Published 15/01/2011 | 05:00
A simple trip to the post office in Peru took four hours. I tried to communicate through a mixture of broken Spanish and charades that I had a package to post to "Irlanda".
"Hollanda?" the women behind the counter replied with a slightly confused look. I was constantly being mistaken for Dutch and I knew it was because I couldn't yet roll the letter 'r' in the way that Spanish speakers do so effortlessly.
I tried again, horribly, and ended up sounding Russian. Eventually, I was motioned to join a long queue, which snaked for what appeared to be forever around the tightly packed post office, which was heaving with people all at least one head smaller than me.
I stood behind endless rows of Peruvians, chatting and laughing with one another, and realised that although I was doing it in Peru, I still hated queuing.

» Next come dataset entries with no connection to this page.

ML-r2SCAN+U predicts that 6H-Ba$_3$ZnSb$_2$O$_9$ (for T = 300 K) has a four-phonon percentage of the total scattering rate of heat-carrying phonons of 17.4.
ML-r2SCAN+rVV10 gives Ba$_2$RaAs$_2$S$_4$ [C2/m, no. 12] (for T = 300 K) a four-phonon percentage of the total scattering rate of heat-carrying phonons of 10.2.
ML-r2SCAN meta-GGA predicts that CuZn2AlS4 [I-42m] (at 300 K) has a four-phonon percentage of the total scattering rate of heat-carrying phonons of 13.5.
ML-r2SCAN+U gives nickel titanium tungsten oxide (NiTiWO$_6$) [P4$_2$nm, no. 102] (for T = 300 K) a four-phonon percentage of the total scattering rate of heat-carrying phonons of 9.9.
ML-r2SCAN meta-GGA gives ruthenium oxide (Ru$_2$O$_5$) [C2/m, no. 12] (for T = 300 K) a four-phonon percentage of the total scattering rate of heat-carrying phonons of 4.24.
ML-r2SCAN+U predicts that lead copper fluoride (PbCuF$_6$) [R-3, no. 148] (for T = 300 K) has a four-phonon percentage of the total scattering rate of heat-carrying phonons of 11.8.
ML-r2SCAN meta-GGA predicts that Pb2UMoO8 [P21/c] (at 300 K) has a four-phonon percentage of the total scattering rate of heat-carrying phonons of 15.3.
ML-r2SCAN meta-GGA gives strontium nickel oxide (Sr$_3$Ni$_2$O$_5$) [Immm, no. 71] (for T = 300 K) a four-phonon percentage of the total scattering rate of heat-carrying phonons of 6.5.
ML-r2SCAN meta-GGA predicts that Li$_3$Sr$_2$Si$_6$O$_6$N$_6$F [P6$_3$/m, no. 176] (for T = 300 K) has a four-phonon percentage of the total scattering rate of heat-carrying phonons of 12.5.
ML-r2SCAN meta-GGA gives Rb$_2$AuPO$_4$ [P2$_1$/m, no. 11] (for T = 300 K) a four-phonon percentage of the total scattering rate of heat-carrying phonons of 24.0.
ML-r2SCAN meta-GGA gives YAgTe2 [P212121] (at 300 K) a four-phonon percentage of the total scattering rate of heat-carrying phonons of 14.8.
ML-r2SCAN meta-GGA predicts that BaSrDy4O8 [Pmc21] (at 300 K) has a four-phonon percentage of the total scattering rate of heat-carrying phonons of 9.2.
ML-r2SCAN meta-GGA gives CdAgAsO$_4$ [Cmcm, no. 63] (for T = 300 K) a four-phonon percentage of the total scattering rate of heat-carrying phonons of 21.8.
ML-r2SCAN+U gives Sr6GdFe(BS3)6 [R-3] (at 300 K) a four-phonon percentage of the total scattering rate of heat-carrying phonons of 10.2.
ML-r2SCAN meta-GGA gives NaPa3O8 [Ibam] (at 300 K) a four-phonon percentage of the total scattering rate of heat-carrying phonons of 9.5.
ML-r2SCAN+U gives FeGa$_2$(AsO$_4$)$_3$ [C2, no. 5] (for T = 300 K) a four-phonon percentage of the total scattering rate of heat-carrying phonons of 35.2.
ML-r2SCAN meta-GGA gives Ag$_2$HgGeS$_4$ [Pmn2$_1$, no. 31] (for T = 300 K) a four-phonon percentage of the total scattering rate of heat-carrying phonons of 32.7.
ML-r2SCAN+rVV10 predicts that Hg$_3$Se$_2$S [Cc, no. 9] (for T = 300 K) has a four-phonon percentage of the total scattering rate of heat-carrying phonons of 44.0.
ML-r2SCAN+U predicts that magnesium scandium molybdenum oxide (MgScMoO$_4$) [Imma, no. 74] (for T = 300 K) has a four-phonon percentage of the total scattering rate of heat-carrying phonons of 2.92.
ML-r2SCAN meta-GGA predicts that K2Mg7Sn2As8 [P-4m2] (at 300 K) has a four-phonon percentage of the total scattering rate of heat-carrying phonons of 14.9.
ML-r2SCAN meta-GGA gives SrCa3As4S14 [C2] (at 300 K) a four-phonon percentage of the total scattering rate of heat-carrying phonons of 19.7.
ML-r2SCAN meta-GGA predicts that Sc6WO12 [R-3] (at 300 K) has a four-phonon percentage of the total scattering rate of heat-carrying phonons of 7.5.
ML-r2SCAN+rVV10 predicts that AlPo [I-4, no. 82] (for T = 300 K) has a four-phonon percentage of the total scattering rate of heat-carrying phonons of 15.9.
ML-r2SCAN+rVV10 gives Na$_4$WSe$_4$S [P2$_1$2$_1$2$_1$, no. 19] (for T = 300 K) a four-phonon percentage of the total scattering rate of heat-carrying phonons of 16.2.
ML-r2SCAN+rVV10 gives lithium selenide (Li$_2$Se) [Fm-3m, no. 225] (for T = 300 K) a four-phonon percentage of the total scattering rate of heat-carrying phonons of 11.3.
ML-r2SCAN meta-GGA predicts that Ba2RhTaO6 [Fm-3m] (at 300 K) has a four-phonon percentage of the total scattering rate of heat-carrying phonons of 5.42.
ML-r2SCAN+rVV10 predicts that Cs$_2$Si$_2$S$_7$ [P-1, no. 2] (for T = 300 K) has a four-phonon percentage of the total scattering rate of heat-carrying phonons of 14.1.
ML-r2SCAN+U predicts that Ca2MnTa2O8 [R3] (at 300 K) has a four-phonon percentage of the total scattering rate of heat-carrying phonons of 7.2.
ML-r2SCAN meta-GGA gives sodium gallium selenide (NaGaSe$_2$) [R-3m, no. 166] (for T = 300 K) a four-phonon percentage of the total scattering rate of heat-carrying phonons of 13.2.
ML-r2SCAN+rVV10 gives Cs2Sr2GeSe3S3 [C2/m] (at 300 K) a four-phonon percentage of the total scattering rate of heat-carrying phonons of 13.0.
ML-r2SCAN+rVV10 gives Sr$_4$Se$_3$S [Pmmm, no. 47] (for T = 300 K) a four-phonon percentage of the total scattering rate of heat-carrying phonons of 11.6.
ML-r2SCAN+rVV10 predicts that barium cadmium arsenide (Ba$_2$CdAs$_2$) [Cmc2$_1$, no. 36] (for T = 300 K) has a four-phonon percentage of the total scattering rate of heat-carrying phonons of 5.9.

## CuNiF5 [C2/c], Cu and Ni on each other's sites, charge: 0
ML-DFT (r2SCAN) results
E$_{f}$ (close antisite pair): 0.59 eV

## Na6Ca8Mg2NF23 [Immm]
ML-DFT (r2SCAN) results
E$_{form}$: -3.57 eV per atom

## P42/mnm MgF2(101) on I-43d Cu15Si4(110)
ML-r2SCAN+rVV10 results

I spent hours standing in this seemingly endless line, tapping my foot as I watched the clock, conscious that I had a bus to catch. Finally, it was my turn. I approached a glass window, behind which was a solemn elderly man, hunched over and preening his nails.
Before I could reach this holy grail of the post office, my face was met with the palm of an excited security guard warning me to step back. He ushered two nuns, dressed in full old-fashioned habits, in front of me, allowing them to skip the queue.
The previously stone-faced man met them with a wide grin. The nuns had come from nowhere. They hadn't been queuing for hours as I had; in fact, they hadn't queued at all. "This wouldn't happen in Ireland," I thought, as I considered Peru the place to be a nun.
Later that night, I was on a crowded bus feeling tired from my ordeal at the post office. The bus rocked, pulsated and exhaled smoke as we jigged from side to side, the poor roads creating a roller-coaster-like experience. It was going to be a long and arduous 20-hour journey.
An ancient TV, which rested on a home-made wooden shelf at the front of the bus, was turned on. The movie was in Spanish, but I welcomed the distraction from the handle that was sticking into my back. The seats seemed designed by someone who excelled in punishing tall westerners as my knees got intimate with my chin and I wriggled to find comfort.
The light outside faded, night-time set in and I was just getting the grasp of a storyline when the sound was abruptly turned off.
"Is there a problem with the volume?" I asked the lady who had switched it off. "No" she replied, "The nuns are sleeping," and pointed to the two habited heads in the front row. "Nuns!" I laughed. "They have all the luck."